Industry Data & Market Research

Strategic Planning with the Cost-Benefit Analysis Framework

Cost-Benefit Analysis is a technique that enables better strategic planning in business.

Cost Benefit Analysis is typically used by governments to evaluate the desirability of a given intervention. It is used to measure non-monetary as well as monetary costs and benefits to see if the benefits outweigh the costs. The aim is to gauge the efficiency of the intervention relative to the status quo. The costs and benefits of the impacts of an intervention are evaluated in terms of the public's willingness to pay for them (benefits) or willingness to pay to avoid them (costs). Inputs are typically measured in terms of opportunity costs - the value in their best alternative use. The guiding principle is to list all of the parties affected by an intervention, and place a monetary value of the effect it has on their welfare as it would be valued by them.

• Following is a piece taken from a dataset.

First-principles data

According to r2SCAN, AgMgBa₂ (Amm2, No. 38) has a magnetisation of 0.009 T and a spin polarisation at Fermi level of -2 %. According to r2SCAN with spin–orbit coupling, ZrTe₆Cl₆ (Pbcm, No. 57) has a valence spin splitting of 0.00 meV, a valence spin splitting coefficient α of 0.00 eV Å, a conduction spin splitting of 0.00 meV and a conduction spin splitting coefficient α of 0.00 eV Å. At the HSE06 level, LaLi₃Te₃ (R3̄, No. 148) shows a calculated least direct gap of 2.91 eV, a calculated band gap with spin-orbit coupling of 2.31 eV and a calculated least direct gap with spin-orbit coupling of 2.74 eV. According to r2SCAN, ordered SrCu₂As₀.₅P₁.₅ (P4̄m2, No. 115) has a plasma frequency of 4.58 eV, a rms Fermi velocity of 6.49 ×10⁵ m/s, a resistivity times mean free path of 16.3 ×10⁻¹⁶ Ω m², a lowest plasma frequency of 2.20 eV, a highest plasma frequency of 5.39 eV and a resistivity times mean free path along best axis of 12.0 ×10⁻¹⁶ Ω m². According to r2SCAN, RhTaB₃ (Cmcm, No. 63) has an elastic constant (C11) of 508 GPa, an elastic constant (C12) of 197 GPa, an elastic constant (C13) of 212 GPa, an elastic constant (C22) of 614 GPa, an elastic constant (C23) of 183 GPa and an elastic constant (C33) of 546 GPa. According to r2SCAN, MgIrCuZn (Pmmm) has an energy of formation of -0.2 eV per atom. At the r2SCAN+rVV10 level, Dy₂NdK₃Se₆ (C2/m, No. 12) shows an electron density of states mass of 1.4 m_e, an effective density of conduction states at 300 K of 4e+19 per cm³, a distance to the next conduction band of 0.37 eV, a hole mass of 0.71 m_e, a hole density of states mass of 1.3 m_e and an effective density of valence states at 300 K of 3.8e+19 per cm³. At the r2SCAN+rVV10 level, Sn-119 Moessbauer spectrometry of SnSb₇ (Pm, No. 6) shows an isomer shift against CaSnO3 or SnO2 (Sn) of 2.54 mm/s, a quadrupole splitting (Sn) of -0.42 mm/s, a field gradient Vzz (Sn) of 5.06 ×10²¹ V/m² and a field gradient's asymmetry (Sn) of 0.08. According to r2SCAN+U+rVV10, K₄MnRu₄(CO₃)₈·8H₂O (P1̄, No. 2) has a mean Bader basin volume (K) of 19.4 Å³, a mean Bader basin volume (Mn) of 10.2 Å³, a mean Bader basin volume (Ru) of 12.4 Å³, a mean Bader basin volume (H) of 1.9 Å³, a mean Bader basin volume (C) of 3.4 Å³ and a mean Bader basin volume (O) of 15.8 Å³. At the r2SCAN+U level, ordered Ba₀.₅Sr₀.₅Fe₂O₄ (Imm2, No. 44) shows a nearest neighbours (Fe–O) of 1.86 Å, a nearest neighbours (Sr–O) of 2.55 Å and a nearest neighbours (Ba–O) of 2.74 Å. According to r2SCAN, VBa₂S₃F₂ (Pnma, No. 62) has an energy of formation of -2.6 eV per atom. At the r2SCAN level, CoTaP (Pnma, No. 62) (remark: metallic, and in good metals electrons carry most of the heat) shows a bulk over shear modulus of 1.97, a longitudinal sound speed of 6.09 km/s, a transverse sound speed of 3.35 km/s, a mean sound speed of 3.74 km/s, a Debye temperature of 479 K and a minimum lattice thermal conductivity of 1.3 W/(m K).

The practice of cost-benefit analysis differs between countries and between sectors (e.g. transport, health) within countries. Some of the main differences include the types of impacts that are included as costs and benefits within appraisals, the extent to which impacts are expressed in monetary terms and differences in discount rate between countries. Agencies across the world rely on a basic set of key cost-benefit indicators, including:
  • PVB (present value of benefits);
  • PVC (present value of costs);
  • NPV (PVB less PVC);
  • NPV/k (where k is the level of funds available) and
  • BCR (benefit cost ratio, PVB divided by PVC).

The accuracy of the outcome of a cost-benefit analysis is dependent on how accurately costs and benefits have been estimated.